$\newcommand{\ud}{{#1^{\dagger}}} \newcommand{\bra}{\left\langle #1\right|} \newcommand{\ket}{\left| #1\right\rangle} \newcommand{\braket}{\left\langle #1 | #2\right\rangle} \newcommand{\braketo}{\left\langle #1 \right| #2 \left| #3\right\rangle} \newcommand{\ketbra}{\left| #1\right\rangle\left\langle #2\right|} \newcommand{\angle}{\left\langle #1\right\rangle}$

# Table of Contents

## The Hamiltonian

Similar to how position and momentum play a key role in expressing the total energy of a particle in classical physics, position and momentum are the primary observables in quantum mechanics. The quantum mechanical Hamiltonian operator for a particle moving in one dimension is: $$\hat{H}=\frac{\hat{p}_x^2}{2m}+V(\hat{x})$$

## Energy Eigenvalue Equation

There are few quantum mechanical problems that can be solved using abstract kets. It is generally more convenient to express quantum states as spatial functions known as wavefunctions, denoted as $\psi(x)$. This is a representation of the abstract quantum state, known as the position representation: $$\ket{\psi}\doteq\psi(x)$$ This representation uses the position eigenstates as the preferred basis. The energy eigenstates, written as wave functions, are denoted as $\ket{E_i}\doteq\phi_{E_i}(x)$. Thus, the energy eigenvalue equation becomes: $\hat{H}\phi_{E_i}(x)=E_i\phi_{E_i}(x)$. To solve this, we represent the operators in the Hamiltonian in the position representation. $$\hat{x}\doteq x,\quad\hat{p}\doteq -i\hbar\frac{d}{dx}$$ Thus, the eigenvalue equation becomes: $$\bigg(-\frac{\hbar^2}{2m}\frac{d^2}{dx^2}+V(x)\bigg)\phi_E(x)=E\phi_E(x)$$

## The Wavefunction

Unlike ket vectors, wavefunctions represent a continuous distribution of probabilities. The wavefunction is defined as the probability amplitude for the quantum state to be measured in the position eigenstate: $$\psi(x)=\braket{x}{\psi}$$ The probability distribution can be calculated by taking the absolute square of the probability amplitude. $$P(x)=|\braket{x}{\psi}|^2=|\psi(x)|^2$$ Probability of finding a particle in $a< x < b$: $$P_{a < x < b}=\int_a^b|\psi(x)|^2dx$$ Probability for finding a state with energy $E_n$: $$P_{E_n}=|\braket{E_n}{\psi}|^2=|\int_{-\infty}^\infty\phi^*_n(x)\psi(x)dx|^2=|c_n|^2$$ $$\phi_n(x)=\braket{x}{E_n}$$ where $\phi_n(x)$ is the energy eigenstate with energy $E_n$.
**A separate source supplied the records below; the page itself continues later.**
Calculated properties

When cubic N1 Sc3 Zr1 (Pm-3m) is calculated with r²SCAN, the maximum local moment m_max is 1.26 Bohr magnetons, the saturation magnetisation μ_0M_s is 0.00 T, the magnitude of the spin polarization at the Fermi level is 0.00 % and the magnetic energy difference ΔE = E_other − E_FM (lowest-energy other order) is -16 meV per magnetic atom.

We ran HSE06 on beta-calcium tetrahydroborate (P4_2/m) and found that its calculated minimum direct band gap is 6.76 eV.

When rhombohedral As2 Ge1 Hf1 (R-3m) is calculated with r²SCAN+rVV10, the E_form is -0.45 eV per atom.

We ran r²SCAN on the (10-11) facet of trigonal sodium nickel dioxide (NaNiO2) (P3_121) (remark: may be polar) and found that its surface energy is 0.88 J m-2.

We ran r²SCAN on LaCr2B3 (P-3m1) and found that its mean atomic volume is 14.2 Å³ per atom.

We ran r²SCAN on cubic Bi1 N1 Ti3 (Pm-3m) and found that its calculated VBM–CBM gap is 0.00 eV.

We ran r²SCAN on the (112) tetragonal Li1 O8 Rb3 surface (I4/mmm) and found that its ionization potential is 4.22 eV.

When the (210) cubic As1 In4 Sb3 surface (P-43m) is calculated with r²SCAN+rVV10, the surface energy is 0.70 J m-2.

Calculated properties

Formula; Symmetry; Method; Remark; Energy of mixing from Te and Se in the P3121 structure [meV/atom]
TeSe2; P1; r²SCAN; doubtful: it includes the strain energy of another functional's geometry; -10.42
Te4Se5; P1; GGA-PBE; doubtful: the cell and its end members may not have kept one structure; -12.54
Te11Se; C2, monoclinic; r2SCAN+D3(BJ)-ATM; -; 0.370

We ran revTPSS on trigonal Ga2Ni2Si (P3m1) and found that its computed E_g is 0.00 eV. We ran the study of a defect (r²SCAN, against HSE06's band edges, with one trapped carrier's self-interaction removed) on interstitial sodium in beta-BeO and found that its defect formation energy for a midgap Fermi level, minimized over the allowed atomic chemical potentials is 3.77 eV and its E_f(Na_i) at E_F = E_VBM + E_g/2 with μ_Na at its elemental value is 3.77 eV. We ran r²SCAN+rVV10 on triclinic Bi15TlO8F32 (P1) and found that its incompressibility is 57 GPa. When Sr5Nb2O10 (C2221) is calculated with r2SCAN, the net spin moment is 0.00 Bohr magnetons per atom. We ran HSE06 on trigonal PdGeTeO6 (P312) and found that its computed E_g is 3.38 eV. We ran r2SCAN on the tetragonal HfScAgSe2S2 (210) surface (P4_122) and found that its surface energy σ is 0.66 J m-2. When cubic V4CoLiO8 (F-43m) is calculated with r2SCAN, the mean atomic volume is 10.1 Å³/atom. When rhombohedral Mg10Li4Na2O13 (R-3m) is calculated with r²SCAN+rVV10, the ΔH_f is -2.57 eV atom⁻¹. We ran r2SCAN on triclinic Hf5Y2O13 (P1) and found that its elastic shear modulus is 91 GPa and its Young's modulus E is 238 GPa. We ran r2SCAN on hexagonal Tc3Lu2Ge (P6_3/mmc) and found that its elastic shear modulus is 54 GPa and its Young's modulus E is 147 GPa. We ran r2SCAN on tetragonal Cr2Ti (I4/mmm) and found that its computed E_g is 0.00 eV. When the hexagonal La5Ge3 (10-12) surface (P6_3/mcm) is calculated with r²SCAN+rVV10, the surface energy σ is 0.95 J m-2. When Mg2FeTi3N6 (C2/m) is calculated with r2SCAN, the net spin moment is 0.00 Bohr magnetons per atom. When the (20-25) surface of TlV4S8 (R3m) is calculated with r2SCAN, the surface energy σ is 0.22 J m-2. When interstitial hydrogen in cubic IrAsTe (P2_13) is calculated with r²SCAN+rVV10, against HSE06's band edges, the donor transition level below the conduction band minimum is 0.08 eV, the acceptor transition level relative to the valence band maximum is 1.38 eV, the deepest defect transition level, from the nearer of the VBM and CBM is 0.08 eV and the defect formation energy of interstitial hydrogen in the +1 charge state for E_F at the top of the valence band is 0.66 eV. We ran r2SCAN on the (10-11) surface of Mn8Co13Sb8 (R3m) and found that its surface energy σ is 1.67 J m-2. When rhombohedral InYO3 (R-3) is calculated with HSE06+D3, the ΔH_f is -2.71 eV atom⁻¹. We ran r2SCAN on the monoclinic V5S6 (001) surface (C2/m) and found that its molecular H2O adsorption energy (DFT, r2SCAN) is -0.88 eV. When zinc incorporated on the indium sublattice in hexagonal AlInS3 (P6_1) is calculated with r²SCAN, against HSE06's band edges, the donor transition level below the conduction band minimum is 2.57 eV. When monoclinic Dy2Si9B36C (Cm) is calculated with HSE06 (remark: 4f levels left out), the computed E_g is 1.84 eV. We ran r2SCAN on the cubic ZnNi2Si (110) surface (Fm-3m) (spin polarization neglected) and found that its surface energy σ is 1.38 J m-2. We ran r²SCAN+rVV10 on rhombohedral Mg15Bi2Te12 (R-3) and found that its ΔH_f is -0.80 eV atom⁻¹. When orthorhombic ZnSiN2 (Pna21) is calculated with r²SCAN+rVV10, the mass per unit volume is 4.93 g/cm^3, the energy relative to competing phases is -213 meV/atom and the cohesive energy E_c is 5.04 eV atom⁻¹. We ran r2SCAN on the orthorhombic TiHf3N2 (111) surface (Amm2) and found that its surface energy σ is 2.57 J m-2.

1. trigonal titanium(II) bromide [P-3m1]: DFT (PBE) calculated direct band gap 0.09 eV
2. tetragonal yttrium tetraboride [P4/mbm]: HSE06 hybrid DFT formation energy per atom -0.64 eV/atom; vs experiment: formation enthalpy -261.7 kJ/mol (UB4 type, 298 K, reaction calorimetry with Pt)
3. cubic Ba4Ag3Ge20 [Pm-3n]: rVV10 a-axis length 11.095 Å; vs experiment: a = 10.847 Å (clathrate type I, 298 K)
4. ZrSnS3 [Pnma]: rVV10 (remark: without LO-TO splitting) highest phonon wavenumber at q = 0 (without LO–TO splitting) 319 cm^-1; vs experiment: highest zone-centre phonon 331.5 cm⁻¹ (single crystal, 5 K, Raman)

To find the expansion coefficient $c_n$, $$c_n=\int_{-\infty}^\infty\phi^*_n(x)\psi(x)dx$$ Note this is identical to the ket notation of $c_n=\braket{a_n}{\psi}$

Normalization condition: $$\int_{-\infty}^\infty P(x)dx=\int_{-\infty}^\infty|\psi(x)|^2dx=\int_{-\infty}^\infty\psi^*(x)\psi(x)dx=1$$

#### Bra-ket $\rightarrow$ Wavefunction

1. $\ket{\psi}\rightarrow\psi(x)$
2. $\bra{\psi}\rightarrow\psi^*(x)$
3. $\braket{}{}\rightarrow\int_{-\infty}^\infty dx$
4. $\hat{A}\rightarrow A(x)$

### Expectation Value

$$\angle{\hat{A}}=\braketo{\psi}{\hat{A}}{\psi}=\int_{-\infty}^\infty\psi^*(x)A\psi(x)dx$$ $$\angle{\hat{x}}=\braketo{\psi}{\hat{x}}{\psi}=\int_{-\infty}^\infty\psi^*(x)x\psi(x)dx$$ $$\angle{\hat{p}}=\braketo{\psi}{\hat{p}}{\psi}=\int_{-\infty}^\infty\psi^*(x)\big(-i\hbar\frac{d}{dx}\big)\psi(x)dx$$ $$\angle{H}=\sum_n |c_n|^2E_n$$

### Properties of Energy Eigenstates

1. Normalization: $$\braket{E_n}{E_n}=1\longleftrightarrow\int_{-\infty}^\infty|\phi_n(x)|^2dx=1$$
2. Orthogonality: $$\braket{E_n}{E_m}=\delta_{nm}\longleftrightarrow\int_{-\infty}^\infty\phi_n^*(x)\phi_m(x)dx=\delta_{nm}$$
3. Completenes: $$\ket{\psi}=\sum_n c_n\ket{E_n}\longleftrightarrow\psi(x)=\sum_n c_n\phi_n(x)$$

## The SE Recipe for Wavefunctions

1. Diagonalize $H$ to find energy eigenvalues and energy eigenstates. $$H\phi_n(x)=E_n\phi_n(x)$$
2. Write $\psi(0)$ as a superposition of energy eigenstates $$\psi(x,0)=\sum_n c_n\phi_n(x),\quad c_n=\int_{-\infty}^\infty\phi_n^*(x)\psi(x,0)dx$$
3. Multiply each term in the superposition (in the energy/momentum basis) by a phase, $e^{-iE_nt/\hbar}$, to get $\psi(x,t)$. $$\psi(x,t)=\sum_n c_n e^{-iE_nt/\hbar}\phi_n(x)$$
4. Calculate observable $\hat{A}$. $$\angle{A}=\int_{-\infty}^\infty\psi^*(x,t)A\psi(x,t)dx$$